▸ **READING PASSAGE**
■ ■ ■ ■ ■ ■ ■

Fatal IO Error in cfdemSolverIB tutorial

Submitted by Churchyard on Tue, 01/12/2021 - 11:24

Dear all,

I have compiled the latest version of LIGGGHTS 3.8.1 and CFDEMcoupling 3.8.0 together with OpenFOAM 5.x on our cluster as well on one of the local workstations. The programs were used together with following software versions of g++, gcc and MPI:

- g++ (GCC) 8.4.0
- gcc (GCC) 8.4.0
- mpirun: (Open MPI) 2.1.6

The compilation process was successful and completed without any errors. However, when I tried to run the Immersed Boundary tutorial „TwoSpheresGlowinskiMPI“ on several nodes (1 node containing 20 processors in our case), I am getting an error which is attached below (file: logfile_tutorial_case.txt). While splitting the domain in varying combinations (Px Py Pz) and using different number of nodes (2-5) it was observed that the occurrence of the error is depending on the selected amount of nodes and/or processor combinations. It has also been observed that this error is mainly occurring during the mesh refinement step in OpenFOAM. For instance, the tutorial case runs successfully and till end time with certain processor division (Px Py Pz) combinations without any issues but gives error at the refinement step after a couple of time steps (the number of successfully calculated steps varies with the processor combinations (Px Py Pz) used for domain division).

■ ■ ■ ■ ■ ■ ■

▸ **REQUIREMENT**
According to the forum post about the cfdemSolverIB tutorial error, which version of Open MPI was used? Please give only the version number.

▸ **INPUT DATA**
■ ■ ■ ■ ■ ■ ■

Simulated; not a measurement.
{"formula": "NiPt5", "space_group": "Cmmm", "property": "a calculation that gave no result", "of": {"calculation": "the Raman spectrum"}, "method": {"name": "the Raman spectrum, for the crystal as relaxed in r²SCAN", "program": "dft"}, "notes": ["The remaining notes are on the crystal's structure and ground state.", "r²SCAN can give a metal moments that are too large, or that the real one lacks, and can choose the wrong order."], "caution": "The crystal's structure or ground state is in some doubt; see the notes after the results.", "structure": {"cell": {"a": 3.875, "b": 11.663, "c": 3.906}, "sites": [["Ni", "2a", 0, 0, 0], ["Pt", "2c", 0.5, 0, 0.5], ["Pt", "4i", 0, 0.3403, 0], ["Pt", "4j", 0, 0.1653, 0.5]], "relaxed_in": "r²SCAN", "starting_structure": "a calculated one from the Alexandria database"}, "ground_state": {"method": "r²SCAN", "program": "dft", "energy_above_hull_meV_per_atom": 0, "magnetic_order": "ferromagnetic", "kind_of_order_is_decided_in_this_method": false}, "notes_on_the_results": {"notes": ["The electrons settled in another state.", "The remaining notes are on the crystal's structure and ground state.", "A distortion to a lower symmetry strains the crystal by up to 0.3% and shifts atoms by up to 0.02 Å, which is averaged out in the structure that is given.", "Spin–orbit coupling takes the ground state's density of states at the Fermi level from 1.03 to 1.34 per eV per atom. So large a change may come from a sharp peak, and is then unreliable."]}, "run_times": {"this_calculation": ["r²SCAN finite-difference Γ-point phonons with their ground state (6 atoms, 972 k-points, spin-polarised): 28 min on 16 vCPUs (Intel Xeon)."]}}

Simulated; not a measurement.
{"formula": "Na2ZnRh2O6", "space_group": "C2/m", "property": "Bader charges", "method": {"name": "r²SCAN, with Bader's analysis of the density", "program": "our DFT code", "known_error": "In our tests on over 100 crystals, our DFT code's and VASP's mean charges of an element differed by 0.01 e in the median, and by about 0.3 e at most, in perchlorates, where our DFT code's match a calculation with all the electrons."}, "notes": ["Sites are numbered by element in the order of the structure's list, and are given only where an element's atoms differ by 0.05 e or more.", "A Bader charge is not an oxidation state: in a salt it's usually smaller, and in an alloy it also counts how the atoms share the space.", "Our own script averages the atoms' charges, and gives any maximum of the density on a bond between two like atoms of a non-metal or metalloid to those atoms.", "The remaining notes are on the crystal's structure and ground state.", "r²SCAN can choose the wrong magnetic order, or give one to a crystal that really has none."], "caution": "The crystal's structure or ground state is in some doubt; see the notes after the results.", "values": {"mean_charges_e": {"Na": 0.88, "Zn": 1.35, "Rh": 1.58, "O": -1.04}, "charges_of_unlike_sites_e": {"O1": -1.09, "O2": -1.02}, "mean_basin_volumes_Å3": {"Na": 8.1, "Zn": 8.9, "Rh": 11.4, "O": 13.5}}, "structure": {"cell": {"a": 5.284, "b": 9.147, "c": 5.621, "beta": 107.31}, "sites": [["Na", "4g", 0, 0.162, 0], ["Zn", "2c", 0, 0, 0.5], ["Rh", "4h", 0, 0.3322, 0.5], ["O", "4i", 0.267, 0, 0.3152], ["O", "8j", 0.232, 0.181, 0.6967]], "relaxed_in": "r²SCAN", "starting_structure": "a calculated one from the Alexandria database"}, "ground_state": {"method": "r²SCAN", "program": "our DFT code", "energy_above_hull_meV_per_atom": 39, "magnetic_order": "ferromagnetic", "kind_of_order_is_decided_in_this_method": false}, "notes_on_the_results": {"notes": ["The remaining notes are on the crystal's structure and ground state.", "The magnetic order is undecided, since the lowest states are too close to rank with confidence.", "The gap depends on the order: in r²SCAN and on the same k-points, another state, with opposed spins and no net moment, has a gap that is 0.10 eV wider.", "Without a U, the gap in r²SCAN of a compound with moments on an open d shell can be several times too narrow.", "The ground state leaves out spin–orbit coupling, which is strong on Rh, and can change or remove the moments, and with them the order and any gap."]}, "run_times": {"this_property": ["Our DFT code, r²SCAN single point with Bader charges (11 atoms, 288 k-points, spin-polarised): 26 s on 16 vCPUs (Intel Xeon)."]}}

■ ■ ■ ■ ■ ■ ■

▸ **WRITTEN ANSWER**
2.1.6